-- Exercise --
For each statement, answer yes or no according to whether it agrees with the mailing list message about RDF* below, and quote the deciding words exactly.
1. The different goals named for RDF* never come into conflict.
2. Under the current formal semantics, << :s1 :p1 :o1 >> and << :s2 :p2 :o2 >> can stand for one and the same resource.
3. In the property graph case, the annotation in the first database also applies to the occurrence of the triple in the second.

-- Selected text --
######

W3C home > Mailing lists > Public > public-rdf-star@w3.org > December 2020

Re: RDF* vs RDF vs named graphs

From: Antoine Zimmermann <antoine.zimmermann@emse.fr>
Date: Thu, 3 Dec 2020 10:50:14 +0100
To: Olaf Hartig <olaf.hartig@liu.se>, Pierre-Antoine Champin <pierre-antoine.champin@ercim.eu>
Cc: public-rdf-star@w3.org, thomas lörtsch <tl@rat.io>
Message-ID: <87d7fa82-6a2e-89cf-5422-90a80ff1d35e@emse.fr>
Olaf, Pierre-Antoine,

I must say I understand very much Thomas's confusion, as I am myself 
more confused than ever about RDF* now.

Sometimes, it is said that RDF*'s primary goal is to connect the 
Property Graph world with the RDF world; sometimes, it is said that the 
goal of RDF* is to do "reification made right"; now RDF* is said to 
allow people to talk about triples themselves. While some of these goals 
may overlap, they are not the same goal, and they may clash in many cases.

In particular, if the goal is to allow people to talk about triples, 
rather than some other resources assumed to stand for the triple in some 
sense, then the interpretation of << :s :p :o >> should be the triple 
(:s, :p:, :o). Currently, the formal semantics just says that << :s :p 
:o >> is a kind of identifier for a resource of any kind. Two triples:

<< :s1 :p1 :o1 >> and << :s2 :p2 :o2 >>

can identify the same resource, and can be identifying people, flowers, 
buildings, classes, etc.; and embedded triples with blank nodes don't 
denote anything; they just are some kind of templates for ground 
triples, that in turn identify resources.

If, however, embedded triples are just ways to have the actual triple in 
the syntax (as opposed to a structure made of multiple triples that 
somehow is assumed to represent it), then ok, but then it does not mean 
that people are talking about triples when they use RDF* embedded 
triples. They may be using it for that purpose, but nothing prevent 
someone else to interpret it differently.

The property graph use case seems to be pointing to an interpretation of 
embedded triples that is scoped to the graph in which they appear. E.g., 
one may use a property graph arc:

<s> <p>[creator: me] <o> .

in one graph database, and someone else:

<s> <p>[creator: you] <o> .

in some other database. In any case, the triple <s> <p> <o> is always 
the triple <s> <p> <o> (so you can use the same triple in the abstract 
syntax), but the annotation in the first case is specific to the 
occurrence of <s> <p> <o> in the first database, while the annotation of 
the second is specific to the occurrence in the second database. This is 
pretty much in line with Thomas's comment and also in line with many 
examples given in documents that present RDF* (as shown by Peter in his 
latest email).


Le 03/12/2020 à 00:52, Olaf Hartig a écrit :
> Hi Thomas, Pierre-Antoine,
> I thought I had mentioned that before, but maybe not, or maybe not clearly enough. So, here is my notion of what a triple is.

######

-- Source material --
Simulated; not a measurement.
{"formula": "PbBiS2F", "space_group": "P4/nmm", "property": "band gap", "method": {"name": "HSE06, without phonons or spin–orbit coupling, but for the values that name the coupling", "program": "dft", "known_error": "In our tests on ten halides of Tl or Pb, HSE06 without spin–orbit coupling missed the measured gap by 0.3 eV on average, either way."}, "notes": ["HSE06's band edges were sought on its k-mesh, at points where the ground state's bands lie at or near their edges, and where its own levels pointed to a narrower gap. So a place that symmetry doesn't fix is usually taken from those bands, and is only rough.", "The change that spin–orbit coupling makes to the gap is from HSE06 made self-consistent with it.", "In our tests on five halides of Tl or Pb, HSE06's gap with the coupling was 0.4 to 1.0 eV narrower than the measured one.", "Coordinates of k are in the reciprocal axes of the conventional cell.", "The remaining notes are on the crystal's structure and ground state.", "The ground state's two gaps alone don't show whether spin–orbit coupling has inverted the bands."], "caution": "Some of these results are doubtful; see the notes after them.", "values": {"band_gap_eV": 1.46, "gap_type": "indirect, but nearly direct", "valence_top_at": "near k = (0.45, 0, 0.5)", "conduction_bottom_at": "near k = (0.48, 0, 0.49)", "least_direct_gap_eV": 1.47, "least_direct_gap_at": "near k = (0.48, 0, 0.49)", "band_gap_with_spin_orbit_eV": 0.81, "gap_type_with_spin_orbit": "direct, or nearly so", "least_direct_gap_with_spin_orbit_eV": 0.81}, "structure": {"origin_choice": 2, "cell": {"a": 4.025, "c": 13.87}, "sites": [["Pb", "2c", 0.25, 0.25, 0.1103], ["Bi", "2c", 0.25, 0.25, 0.6299], ["S", "2c", 0.25, 0.25, 0.3903], ["S", "2c", 0.25, 0.25, 0.8096], ["F", "2a", 0.75, 0.25, 0]], "relaxed_in": "r²SCAN+rVV10", "starting_structure": "a calculated one, made by putting other elements into a structure from the Materials Project or the Crystallography Open Database and relaxing it with the learned potential PET-OMat"}, "ground_state": {"method": "r²SCAN+rVV10", "program": "dft", "energy_above_hull_meV_per_atom": 5, "band_gap_eV": 1.24, "band_gap_with_spin_orbit_eV": 0.62, "magnetic_order": "none"}, "notes_on_the_results": {"notes": ["At their nearest, the two edges' k-points lie 0.04 Å⁻¹ apart.", "In so narrow a gap the coupling may have inverted the bands, which this calculation doesn't check."]}, "run_times": {"this_property": ["HSE06 single point with band energies, 2 runs (10 atoms, bands at 5 k-points): 21 s (98 k-points) and 24 s (50 k-points) on 16 vCPUs.", "HSE06+SOC single point with band energies (10 atoms, 50 k-points, bands at 3 k-points): 3.0 min on 16 vCPUs (Intel Xeon).", "Together these used 61 vCPU-minutes."]}}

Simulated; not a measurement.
{"formula": "Ba3Fe2HfO8", "space_group": "P-3m1", "property": "magnetocrystalline anisotropy and orbital moments", "method": {"name": "r²SCAN with spin–orbit coupling, by second variation with a local stand-in for r²SCAN's exchange–correlation kernel in the spins' response", "program": "dft", "known_error": "On insulators with first-row d³ or high-spin d⁵ ions in our tests, it missed the measured anisotropy by up to 0.35 meV per magnetic atom."}, "notes": ["Orbital moments are means over a site's atoms, within atomic spheres, in second variation, and positive where parallel to the atom's spin.", "With so heavy an element, second variation can be a third off a self-consistent result.", "The finest k-mesh has 384 points, with 127 empty bands and a smearing of 0.05 eV.", "The anisotropy is for 0 K, and includes the dipolar energy. We haven't tested the orbital moments against measurements.", "An element's sites are numbered as they come in the structure.", "The remaining notes are on the crystal's structure and ground state.", "In our tests on oxides, the gap in r²SCAN with a U missed measured ones by 0.5 eV on average, and was about as often too wide as too narrow.", "r²SCAN+U can choose the wrong magnetic order, or give one to a crystal that really has none."], "caution": "Some of these results are doubtful; see the notes after them.", "values": {"anisotropy_constant_MJ_per_m3": -0.16, "anisotropy_energy_meV_per_magnetic_atom": -0.11, "easy_plane_at_right_angles_to": "c", "direction_is_clear_of_the_known_error": false, "orbital_moments_μB": {"spins along c": {"Fe": 0.009}, "spins along a": {"Fe": 0.01}}}, "structure": {"cell": {"a": 5.867, "c": 7.476}, "sites": [["Ba", "1a", 0, 0, 0], ["Ba", "2d", "1/3", "2/3", 0.3405], ["Fe", "2d", "1/3", "2/3", 0.7778], ["Hf", "1b", 0, 0, 0.5], ["O", "2d", "1/3", "2/3", 0.0169], ["O", "6i", 0.1636, 0.8364, 0.6676]], "relaxed_in": "r²SCAN+U (U = 2.5 eV on Fe)", "starting_structure": "a calculated one from the Alexandria database"}, "ground_state": {"method": "r²SCAN+U", "program": "dft", "energy_above_hull_meV_per_atom": 65, "magnetic_order": "antiferromagnetic"}, "notes_on_the_results": {"notes": ["In the calculated order, spins are opposed in all of the Fe–Fe pairs at 4.74 Å and in all at 5.36 Å. The real crystal's pattern can be another.", "Spin–orbit coupling is added to the collinear state by second variation. In r²SCAN the spin moments within atomic spheres are Fe ±3.53, O1 ±0.28, O2 ±0.15 μB. This calculation leaves out the U, so its moments and gap differ from the ground state's. Without spin–orbit coupling, and on a rough k-mesh, the gap is about 2.3 eV.", "The spins come out lying in the plane at right angles to c. Along c they cost 0.109 meV per magnetic atom more, so K = −0.156 MJ/m³, to within about 0.011 from the k-points and their smearing. In our tests on insulators semilocal functionals have missed by as much as this K, so which direction is easiest is in some doubt.", "In meV per magnetic atom, the energy along a less that along c is made of −0.104 from spin–orbit coupling in second variation and −0.005 from the dipolar fields of every atom's moment, an anion's too (without a sample's shape). Half the change in each element's spin–orbit energy is Ba +0.054, Fe −0.088, Hf −0.025, O −0.037. That splits what two elements cause together equally between them, and would add up to the first part if second order were exact."]}, "run_times": {"this_property": ["r²SCAN single point with force-theorem magnetic anisotropy (14 atoms, 48 k-points, spin-polarised): 66 s on 4 vCPUs (AMD EPYC).", "r²SCAN single point with force-theorem magnetic anisotropy (14 atoms, 48 k-points, 384-point k-mesh for the non-self-consistent bands, spin-polarised): 67 s on 16 vCPUs (AMD EPYC).", "pymatgen, Ewald sums of magnetic dipoles: 1 s on 4 vCPUs (AMD EPYC).", "Together these used 22 vCPU-minutes."]}}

######

-- Answer box --
1. No: "they may clash in many cases"
2. Yes: "can identify the same resource"
3. No: "the annotation in the first case is specific to the occurrence of <s> <p> <o> in the first database"